Solving ODE with laplace transform question
Hi,
I've been trying to work on this problem for a bit now to solve the ODE: $5y''+2y'+y=1$ , where $y'(0)=1$ and $y(0)=0$. But I guess I'm struggling with the algebra or the steps somewhere. I have reached the point where I get $\frac{(1+5s)}{(s(5(s+0.2)^2+0.4^2))}$ then I get very lost.
The answer my lecturer gave is ${[Y(s)]}=1-e^{-0.2t}\cos(0.4t)+2e^{-0.2t}\sin(0.4t)$
Any help is extremely appreciated!!
Edit:
So I have reached the point where I have done partial fractions decomposition and I got $\frac{1}{s} + \frac{(0.6-s)}{((s+0.2)^2+0.4^2)}$ so that would give me $1-e^{-0.6t}cos(0.4t)$. Do I have to separate something again to get the correct answer? Or is this an acceptable answer?
Edit 2:
Thanks to the comments, I realized I had incorrectly used a table. I wanted to use the Laplace rule: $e^{\beta t}cos(\alpha t) = \frac{s-\beta}{(s-\beta)^2+\alpha^2}$.
But to use this, the $\beta$ in the numerator and denominator need to be the same so I needed to use algebra to separate these and then use the laplace rule: $e^{\beta t}sin(\alpha t) = \frac{\alpha}{(s-\beta)^2+\alpha^2}$.
Thank you for all the help!!
As far as can be seen, somewhere on paper you have the right result up to nd including the partial fraction decomposition. However in the inverse transform stage there are some grievous errors. Check again your sources on the proper procedure.

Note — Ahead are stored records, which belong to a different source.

Calculated properties

Crystal & Symmetry & Method & Remark & Intrinsic charge-carrier density (n_i, 300 K) [per cm³] & Intrinsic charge-carrier density (n_i, 600 K) [per cm³] & Intrinsic charge-carrier density (n_i, 900 K) [per cm³] \\
\hline
AlGaSbAs & R3m & r²SCAN + SOC & The undoped crystal's own electrons and holes change the coefficient by 10 μV/K or more up to 10¹⁹ per cm³ at 300 K, up to 10¹⁹ at 600 K and up to 10²⁰ at 900 K, and the second set's often at heavier doping and lower temperature too. Those values, of which some even have their sign reversed, hang on the gap, and on giving electrons and holes the same relaxation time. r2SCAN usually makes a gap too narrow. HSE06 gives these bands a gap of 0.04 eV & 2.9e+18 & 9.1e+18 & 1.8e+19 \\
Ni3MgB2 & P6_422 & r²SCAN + SOC & The undoped crystal's own electrons and holes change the coefficient by 10 μV/K or more up to 10²¹ per cm³ at 300 K, up to 10²¹ at 600 K and up to 10²¹ at 900 K, and the second set's often at heavier doping and lower temperature too. Those values hang on the overlap, and on giving electrons and holes the same relaxation time. r2SCAN can close a real gap & 9e+20 & 1.2e+21 & 1.7e+21 \\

{"formula": "a (10-13) grain boundary in Ru with C in hole 1 and C in hole 2 and C in hole 3", "xc": "PET-MAD (a learned potential)", "average segregation energy per defect [eV]": -0.329, "grain-boundary energy γGB [J/m2]": -0.0861, "grain boundary excess volume [Å]": 0.679}
{"formula": "Σ11(113) grain boundary in Cu with O at interstitial site 1 (3-fold supercell)", "xc": "r2SCAN", "average segregation energy per defect [eV]": -0.732, "grain-boundary energy γGB [J/m2]": -0.0123, "grain boundary excess volume [Å]": 0.331, "specific resistance γR [fΩ m²]": 0.3714}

Simulation summary

formula, space group, case, measured, theory, remark, result
Ca1 Cd1 Cl1 I1 O2 Pb1, #8, -, -, PBEsol, -, hole conductivity effective mass (directional harmonic mean) 1.148 m₀; VRH shear modulus G 16.55 GPa; VRH Young's modulus 43.07 GPa; highest Γ-point phonon frequency of the simulation cell 493.2 1/cm; formation energy referenced to the Cm phases of CaPbCdO2Cl2 and CaPbCdO2I2 -1.451 meV/atom; isotropic Poisson ratio (VRH) 0.301
ordered Ga0.25Al0.75N, #156, uniaxial strain ε = +0.75% along [0001], "Ga0.25Al0.75N (alloy, wurtzite, P63mc): band gap = 5.25 eV (film, 300 K, deep-UV photoluminescence)", HSE06, -, computed bandgap energy 4.64 eV
Rh1 Sb1 V1, #216, P = 5 GPa, -, r2SCAN, -, net spin moment 0.33 μ_B/atom
ordered Si0.1Ge0.9, #119, uniaxial strain ε = -0.8% along [110], -, GFN1-xTB (tight binding), -, cell volume per atom 24.1 Å³ per atom
K2SeI4, I4/mmm, -, -, r2SCAN, without LO-TO splitting, highest optical phonon frequency at Γ 142 1/cm
Nb1 O4 Sr2, #139, -, -, MACE-MPA-0 (machine-learned potential), without LO-TO splitting, highest optical phonon frequency at Γ 556 1/cm
chalcopyrite cadmium silicon phosphide, -, P = 1 GPa, "CdSiP2 (I-42d) at ambient pressure: thermal conductivity = 13.6 W/(m K) (295 K); CdSiP2 (chalcopyrite, I-42d) at ambient pressure: thermal conductivity = 13.6 W/(m K) (single crystal)", r2SCAN, -, "lowest q = 0 optical phonon frequency ν_opt (minus sign if imaginary) 68.85 1/cm; directionally averaged lattice thermal conductivity κ_L at 300 K 13.47 W m⁻¹ K⁻¹; κ_L (⊥ c, 300 K) 13.87 W m⁻¹ K⁻¹; lattice contribution to the c-axis thermal conductivity at 300 K 12.66 W m⁻¹ K⁻¹; directionally averaged lattice thermal conductivity at 300 K without isotope scattering 13.90 W m⁻¹ K⁻¹"
gallium niobate (GaNbO4), #63, cell parameters taken from LuNbO4, -, vdW-DF-C09, -, computed bandgap energy 2.83 eV
ordered Ta0.5Nb0.5W0.5Mo0.5, #99, -, -, HSE06, -, computed bandgap energy 0.00 eV
Cu1 O4 Sr2 Zn1, #123, "ε_biax = +2% in the (001) plane, all other strains zero", -, CHGNet 0.3.0 (machine-learned potential), without LO-TO splitting, highest optical phonon frequency at Γ 627 1/cm
Sc3AlN4, Pm-3m, "+4.5% biaxial strain in the (001) plane, other dimensions held", -, HSE12s, -, "computed direct gap E_g,dir 1.689 eV"
Ba2 O6 Ru1 Sn1, #123, -, -, TASK, doubtful, spin polarisation near the Fermi level -79.61 %; maximum spin magnetic moment on a single atom 1.565 μ_B
Cr1 Fe1 W2, #225, -, -, PBEsol, -, density of states within about 0.2 eV of the Fermi energy 0.720 states/eV per atom; spin polarisation near the Fermi level 37.17 %; VRH shear modulus G 95.94 GPa; VRH Young's modulus 259.1 GPa; c11 386.4 GPa; c12 240.3 GPa
Al5As2Sb3, R-3m, -3% biaxial strain in the (11-20) plane, -, PBEsol, -, cell volume per atom 20.4 Å³ per atom
CdAl2Te2Se2, C2, -, -, PBEsol, without LO-TO splitting, highest optical phonon frequency at Γ 354 1/cm
ordered In0.2Al0.8P, #44, -, -, r2SCAN, -, computed bandgap energy 1.74 eV
ordered In0.125Ga0.875Se0.75S0.25, #156, uniaxial strain ε = +2% along [11-20], -, MACE-MPA-0+D3(BJ) (machine-learned potential), without LO-TO splitting, highest optical phonon frequency at Γ 303 1/cm
HfTiMoCo, P4mm, -, -, r2SCAN, -, lowest q = 0 optical phonon frequency ν_opt (minus sign if imaginary) 109.3 1/cm
B3 N2 P1, #44, biaxially strained by -0.5% in the (100) plane, -, HSE12s, -, computed bandgap energy 1.67 eV
ordered Mg0.25Hg0.25Zn0.5Te, #156, biaxially strained by -1% in the (0001) plane, -, r2SCAN, -, strain energy E_s 1.656 meV/atom; ⟨σ_∥⟩ (tension positive) -0.852 GPa
Cu4 Si1, #229, -, -, AM05, -, computed bandgap energy 0.00 eV
O4 Sn1 Zr1, #119, -, -, DD-RSH-CAM, -, computed bandgap energy 6.35 eV
As1 B2 Sb1, #160, cell parameters taken from B2PSb, -, r2SCAN, -, lowest q = 0 optical phonon frequency ν_opt (minus sign if imaginary) 84.25 1/cm
Cd1 Hg1 Mg1 O4 Sn1, #8, -, -, mBEEF, -, density of states within about 0.2 eV of the Fermi energy 0.090 states/eV per atom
r2SCAN+rVV10 predicts that Mg3ZnS3Te (R3m) has a formation energy of -1.3 eV per atom.
PET-MAD-S 1.6 (machine-learned potential) predicts that V4ReCu3As4 (vanadium rhenium copper arsenide) (I4mm) has a formation energy of -0.3 eV per atom.
OFR2 predicts that Y3Si (yttrium silicide) (Pm-3m) has a formation energy of -0.2 eV per atom.
r²SCAN predicts that Ta2ZrTiN4 (tantalum zirconium titanium nitride) (P3m1) has a formation energy of -1.5 eV per atom.
LDA gives SrMg2La (P4/mmm) a formation energy of -0.1 eV per atom.
r²SCAN predicts that SrLuAgSe3 (strontium lutetium silver selenide) (Cmcm) has a formation energy of -1.7 eV per atom.
HSE06 predicts that In3BN4 (P-43m) has a formation energy of 0.1 eV per atom.
SCAN+rVV10 predicts that La3Y3Al2C2 (lanthanum yttrium aluminum carbide) (Fmmm) (remark: doubtful: it includes the strain energy of another functional's geometry) has a formation energy of -0.4 eV per atom.
r²SCAN gives the Hf-Ti-Ni compound Hf2TiNi (P4mm) a formation energy of -0.2 eV per atom.
LDA predicts that the Sc-Ag-Cu compound Sc2AgCu (Cmcm) has a formation energy of -0.3 eV per atom.
r2SCAN+rVV10 gives As4O7 (P-1) (remark: doubtful: it includes the strain energy of another functional's geometry) a formation energy of -1.3 eV per atom.
PET-OMat-S+D3(BJ) (machine-learned potential) predicts that CdGaAsSe (R3m) has a formation energy of -0.4 eV per atom.
TM predicts that InGaPSb (P21/m) (remark: doubtful: it includes the strain energy of another functional's geometry) has a formation energy of 0.0 eV per atom.
LDA predicts that Ga2Al2As3Sb (R3m) has a formation energy of -0.3 eV per atom.
rev-vdW-DF2 gives Na2AgSb (Cmcm) (remark: doubtful: it includes the strain energy of another functional's geometry) a formation energy of -0.3 eV per atom.
MACE-MPA-0 (machine-learned potential) predicts that BeZnPbSiAs4 (I-4) has a formation energy of -0.1 eV per atom.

Formula, Symmetry, Functional, Result
In(TeO3)Br, P21/c, r²SCAN+rVV10, elastic tensor component C44 40.0 GPa; elastic tensor component C55 20.5 GPa; elastic tensor component C66 14.4 GPa; elastic tensor component C15 2.1 GPa; elastic tensor component C25 -2.9 GPa; elastic tensor component C35 -17.3 GPa
C20H14F4O4, P-1, r²SCAN+rVV10, elastic tensor component C44 21.3 GPa; elastic tensor component C55 7.9 GPa; elastic tensor component C66 2.0 GPa; elastic tensor component C14 -1.5 GPa; elastic tensor component C15 0.0 GPa; elastic tensor component C16 1.1 GPa
SrAu2, P6/mmm, r2SCAN, elastic tensor component C11 112 GPa; elastic tensor component C12 87.2 GPa; elastic tensor component C13 35.1 GPa; elastic tensor component C33 56.1 GPa; elastic tensor component C44 22.1 GPa
FeIr5, Cmmm, r2SCAN, elastic tensor component C44 231 GPa; elastic tensor component C55 230 GPa; elastic tensor component C66 232 GPa
Hf4PdAl, I422, r2SCAN, elastic tensor component C11 169 GPa; elastic tensor component C12 111 GPa; elastic tensor component C13 108 GPa; elastic tensor component C33 163 GPa; elastic tensor component C44 36.8 GPa; elastic tensor component C66 8.8 GPa
Ba4Ga2Al3, C2/m, r2SCAN, elastic tensor component C46 2.6 GPa
Ca2RhPdZn, Imm2, r2SCAN, elastic tensor component C44 21.9 GPa; elastic tensor component C55 44.4 GPa; elastic tensor component C66 28.4 GPa
Li3TaO4, P2/c, r2SCAN, elastic tensor component C44 62.2 GPa; elastic tensor component C55 55.6 GPa; elastic tensor component C66 65.2 GPa; elastic tensor component C15 27.9 GPa; elastic tensor component C25 -32.2 GPa; elastic tensor component C35 -16.4 GPa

First-principles data

DFT (r2SCAN) predicts that Cs2AgAuCl6 (No. 139) has a volume of 29.7 Å³ per atom. Measurements on Cs2AgAuCl6 (I4/mmm) find a volume of 29.98 Å³/atom (diffraction).
DFT (r2SCAN) predicts that lutetium monoxide (LuO) (No. 225) has a volume of 12.8 Å³ per atom.
r2SCAN+rVV10 gives Be(N3)Cl (No. 51) a volume of 14.1 Å³ per atom.
DFT (r2SCAN) predicts that Li3OF (No. 166) has a volume of 8.7 Å³ per atom.
r2SCAN+rVV10 predicts that Rb4Ag2CdTe4 (No. 38) has a volume of 36.6 Å³ per atom.
DFT (r2SCAN) predicts that Sr2Ca2SnSe5 (No. 5) has a volume of 28.6 Å³ per atom.
r2SCAN+rVV10 predicts that NaAgTe6 (P4/mmm) has a volume of 29.1 Å³ per atom.
r2SCAN+rVV10 predicts that CaRh2 (Fd-3m) has a volume of 17.4 Å³ per atom.
r2SCAN+rVV10 gives Ga2AlO2 (No. 164) a volume of 12.1 Å³ per atom.
r2SCAN+rVV10 gives Li3SnBi2 (P4/mmm) a volume of 22.6 Å³ per atom.
hybrid DFT (HSE06) gives Hg2WO2(TeO3)2 (No. 15) a volume of 20.8 Å³ per atom.
r2SCAN+rVV10 gives Hf2CuGaSb2 (No. 115) a volume of 20.5 Å³ per atom.
r2SCAN+rVV10 gives HfSnS3 (No. 36) a volume of 22.9 Å³ per atom. Measurements on HfSnS3 (Pnma) find a volume of 23.42 Å³/atom (diffraction).
DFT (r2SCAN) predicts that Cd2P3I (C2/c) has a volume of 24.2 Å³ per atom. Measurements on Cd2P3I (Cc) find a volume of 23.74 Å³/atom (diffraction).
r2SCAN+rVV10 gives Tl3InCl4 (Pmmn) a volume of 29.3 Å³ per atom.
DFT (r2SCAN) gives Mg3In2N4 (No. 164) a volume of 13.1 Å³ per atom.
HSE06+D3 predicts that AgHg2GaTe4 (No. 6) has a volume of 31.4 Å³ per atom.
r2SCAN+rVV10 gives NdIr2PtB2 (No. 65) a volume of 13.8 Å³ per atom.
DFT (r2SCAN) gives RaPd2P2 (No. 123) a volume of 21.9 Å³ per atom.
DFT (r2SCAN) gives SnGeOs2S2 (Pm) a volume of 17.2 Å³ per atom.
DFT (r2SCAN) predicts that Sr2Pt3O8 (No. 12) has a volume of 14.1 Å³ per atom.
DFT (r2SCAN) gives ScPd3H (Pm-3m) a volume of 13.0 Å³ per atom.
DFT (r2SCAN) gives NaLiW2N2F8 (No. 5) a volume of 13.7 Å³ per atom.
r2SCAN+rVV10 predicts that defect chalcopyrite cadmium gallium telluride has a volume of 31.9 Å³ per atom. When it is measured, the volume is 31.32 Å³/atom (diffraction).
r2SCAN+rVV10 predicts that NaLiBi2 (No. 225) has a volume of 25.2 Å³ per atom.
DFT (r2SCAN) predicts that MgZnAl (No. 38) has a volume of 17.2 Å³ per atom.
DFT (r2SCAN) gives SrCaP2O7 (No. 5) a volume of 13.8 Å³ per atom.
DFT-LDA predicts that CaTiO3 (Pnma) has a volume of 10.7 Å³ per atom. In the lab, it shows a volume of 11.18 Å³/atom (298 K, diffraction).
r2SCAN+D4 gives (HF)4(ClF) (No. 8) a volume of 11.6 Å³ per atom.
DFT (r2SCAN) predicts that ZrZnGa2 (No. 123) has a volume of 16.5 Å³ per atom.
r2SCAN+rVV10 predicts that LiAsCl6 (R-3) has a volume of 21.9 Å³ per atom.
DFT (PBE) predicts that ZrNi2Ge2 (No. 139) has a volume of 15.0 Å³ per atom.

Computed values

Compound; Space group; Case; Functional; Result; lab value
IrAgNiAl3; P4mm; -; PET-OMat-S (machine-learned potential); "C44 63.72 GPa; ν (Hill average) 0.319; longitudinal wave speed c_L in a polycrystal 5.075 km s⁻¹; transverse elastic wave velocity in the polycrystal 2.616 km s⁻¹; Debye temperature from elastic constants 360.8 K"; -
zinc-blende CdSe; -; -; PBE; enthalpy of formation -0.62 eV per atom; CdSe (P63mc): formation enthalpy -136 kJ/mol
TiMo3; P2/m; -; r2SCAN; "ν (Hill average) 0.330; longitudinal wave speed c_L in a polycrystal 6.202 km s⁻¹; transverse elastic wave velocity in the polycrystal 3.125 km s⁻¹; Debye temperature from elastic constants 417.4 K"; -
PbFCl-type BaFBr; -; -; PBE; computed band gap E_g 4.86 eV; band gap 8.3 eV (excitation spectrum threshold)
Ti3Ni2; P-3m1; -; PBEsol; enthalpy of formation -0.14 eV per atom; -
AlBP2; P3m1; ε_[1-100] = +1.5%, uniaxial; LDA; cell volume per atom 15.6 Å^3/atom; -
SrAg2Si2; I4/mmm; -; r2SCAN; enthalpy of formation -0.31 eV per atom; -
AgLi; I4_1/amd; same cell size and shape as AgAl; LDA; lowest zone-centre optic mode frequency (negative when imaginary) 111.8 cm-1; -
Q: What does PBE give for Co$_3$ZrB$_2$ (P6/mmm, no. 191)?
A: The ρ$_{calc}$ is 7.75 g/cm³, the decomposition energy ΔE$_d$ (compound minus competing phases) is 11 meV atom⁻¹, the E$_{coh}$ is 6.20 eV/atom and the density of states at the Fermi level is 0.57 per eV per atom.

Task: estimate the r2SCAN result for TiFeTe$_2$ (P$\bar{3}$m1, no. 164).
Answer: ρ$_{calc}$ 6.64 g/cm³, E$_{coh}$ 3.86 eV/atom and density of states at the Fermi level 0.434 per eV per atom

Task: estimate the r2SCAN result for CuNa$_2$O$_2$ (Immm, no. 71).
Answer: ρ$_{calc}$ 3.64 g/cm³ and E$_{coh}$ 3.57 eV/atom

Task: estimate the r2SCAN result for defect chalcopyrite Al$_2$HgTe$_4$.
Answer: ρ$_{calc}$ 5.51 g/cm³, decomposition energy ΔE$_d$ (compound minus competing phases) -24 meV atom⁻¹ and E$_{coh}$ 2.87 eV/atom
Experiment gives Al2HgTe4 (I-4) a density of 5.81 g/cm³ (defect chalcopyrite (uncertain)).

Task: estimate the r2SCAN+rVV10 result for UK$_2$O$_4$ (I4/mmm, no. 139).
Answer: ρ$_{calc}$ 5.15 g/cm³, decomposition energy ΔE$_d$ (compound minus competing phases) -62 meV atom⁻¹ and E$_{coh}$ 5.62 eV/atom

Q: What does r2SCAN+U give for Mn$_7$O$_6$Br$_2$ (P$\bar{4}$m2, no. 115)?
A: The ρ$_{calc}$ is 4.38 g/cm³ and the decomposition energy ΔE$_d$ (compound minus competing phases) is 53 meV atom⁻¹.

Q: What does r2SCAN give for cubic GaRuMn$_2$?
A: The ρ$_{calc}$ is 8.40 g/cm³, the decomposition energy ΔE$_d$ (compound minus competing phases) is -41 meV atom⁻¹, the E$_{coh}$ is 4.19 eV/atom and the density of states at the Fermi level is 0.34 per eV per atom.

Task: estimate the r2SCAN+rVV10 result for VKSe$_2$ (Immm, no. 71).
Answer: ρ$_{calc}$ 3.54 g/cm³, decomposition energy ΔE$_d$ (compound minus competing phases) 100 meV atom⁻¹ and E$_{coh}$ 3.91 eV/atom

Crystal & Space group & Case & Functional & Remark & E_form [eV] \\
\hline
Hf3Zr3Ti2N8 & Cm & neutral Ti monovacancy (V_Ti) (site 2 of 2), 48-atom cell, chemical potentials of the pure elements & r2SCAN+D3(BJ)-ATM & - & 2.4 \\
FeAl3Si2 & I4cm & neutral Fe vacancy, 24-atom cell, from the pure elements & r2SCAN meta-GGA & - & 2.6 \\
BaAuIn3 & I4mm & neutral Au interstitial, 25-atom cell, from the pure elements & HSE06 hybrid DFT & doubtful: it includes the strain energy of another functional's geometry & 0.7 \\
Pd2SbTe3 & P-3 & neutral antisite Pd on the Sb sublattice (Pd_Sb), 36-atom cell, chemical potentials of the pure elements & MS-B86bl & doubtful: it includes the strain energy of another functional's geometry & 0.6 \\
CaLa2Si2 & P4/mbm & neutral B interstitial (B_i), 30-atom cell, chemical potentials of the pure elements & PET-MAD-S 1.6 (machine-learned potential) & - & 1.1 \\
Ta2Nb2VN5 & P-6m2 & neutral antisite vanadium on the Ta sublattice, 40-atom cell, chemical potentials of the pure elements & HSE06 hybrid DFT & doubtful: it includes the strain energy of another functional's geometry & 0.3 \\
TiCu2Al & P4mm & neutral Al monovacancy (V_Al) (site 1 of 3), 48-atom cell, chemical potentials of the pure elements & r2SCAN meta-GGA & doubtful & 2.2 \\
SnZrNb2S8 & P2/m & neutral native Nb interstitial (Nb_i), 24-atom cell, chemical potentials of the pure elements & PET-OMAD-S (machine-learned potential) & doubtful: it includes the strain energy of another functional's geometry & -1.8 \\
Ti5Pt3Ni2Ge5 & C2 & neutral Ti monovacancy (V_Ti) (site 3 of 3), 30-atom cell, chemical potentials of the pure elements & r2SCAN+rVV10 & doubtful: it includes the strain energy of another functional's geometry & 4.5 \\
WMoGeSi3 & P4mm & neutral Mo-on-W antisite, 24-atom cell, from the pure elements & DFT (PBEsol) & - & -0.5 \\
CsP2H3O6 & P-1 & neutral O monovacancy (V_O) (site 3 of 6), 24-atom cell, chemical potentials of the pure elements & WC & doubtful: it includes the strain energy of another functional's geometry & 4.1 \\
ScMo3Fe8 & P3m1 & neutral Mo monovacancy (V_Mo) (next to 12 Fe and 4 Mo), 36-atom cell, chemical potentials of the pure elements & DFT (PBEsol) & doubtful & 3.3 \\
Ga4Al3Sb7 & R3 & neutral Sb monovacancy (V_Sb) (next to 2 Al and 2 Ga), 28-atom cell, chemical potentials of the pure elements & SCAN+rVV10 & doubtful: it includes the strain energy of another functional's geometry & 3.5 \\
scheelite-type BaWO4 & - & neutral W monovacancy (V_W), 24-atom cell, chemical potentials of the pure elements & r2SCAN meta-GGA & doubtful & 17.8 \\
HfTi3O8 & Cm & neutral O vacancy (site 5 of 8), 36-atom cell, from the pure elements & DFT (PBEsol) & - & 5.9 \\
Pb2CdSSe2 & Imm2 & neutral Cd interstitial, 30-atom cell, from the pure elements & r2SCAN+rVV10 & - & 2.1 \\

Computed values

Compound, Space group, Case, Method, Mean outward shift of the defect site's first shell of neighbours [Å], Largest shift of a host atom [Å]
LaIrGe2Si, "I4mm, No. 107", "Ir(La)^× defect, 25-atom host supercell", r²SCAN, -0.020, 0.155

Calculations on CaB2PtO6 in R-3 (+1.5% biaxial strain in the (10-10) plane) with PW91 (remark: doubtful) yield a conduction-band effective mass of 2.78 m_e.

With LDA, we obtain for CuNaO in I4/mmm (ε$_{biax}$ = +2% in the (001) plane) a conduction-band effective mass of 0.58 m_e.

Calculations on a sheet of GeTe with PBEsol (remark: without LO-TO splitting) yield a highest optical phonon frequency at Γ of 194 cm^-1.

With PET-OMat-S (machine-learned potential), we obtain for ZrHfSi$_{3}$ in Cc ((001) biaxial strain, ε$_{∥}$ = -3.6%, ε$_{⊥}$ = 0) a strain energy of 41.33 meV atom⁻¹ and an average in-plane stress (tensile positive) of -12.16 GPa.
Calculated properties

Crystal	Space group	System	Functional	Remark	Result
C<sub>10</sub>H<sub>10</sub>F<sub>2</sub>CdN<sub>6</sub>O<sub>2</sub>	P-1	-	rVV10	-	density 2.213 g/cm³; mean distance to the nearest neighbour 1.260 Å; lattice constant a 3.508 Å; lattice constant b 6.181 Å; lattice constant c 13.91 Å; mean distance from the F site to its 6 nearest neighbours 2.500 Å
lithium rhenium chloride Li<sub>2</sub>ReCl<sub>6</sub>	P-31m	-	r²SCAN+rVV10	not the ground state	density 3.551 g/cm³; mean distance to the nearest neighbour 2.402 Å; lattice constant a 6.184 Å; lattice constant c 5.829 Å; mean distance from the Cl site to its 3 nearest neighbours 2.470 Å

If you have no table at hand, the rules you need to apply are \begin{align} {\cal L}^{-1}\left\{Y(s+a)\right\}(t) &=e^{-at}{\cal L}^{-1}\left\{Y(s)\right\}(t) \\ {\cal L}^{-1}\left\{\frac{a}{s^2+a^2}\right\}(t) &=\sin(at) \\ {\cal L}^{-1}\left\{\frac{s}{s^2+a^2}\right\}(t) &=\cos(at) \end{align}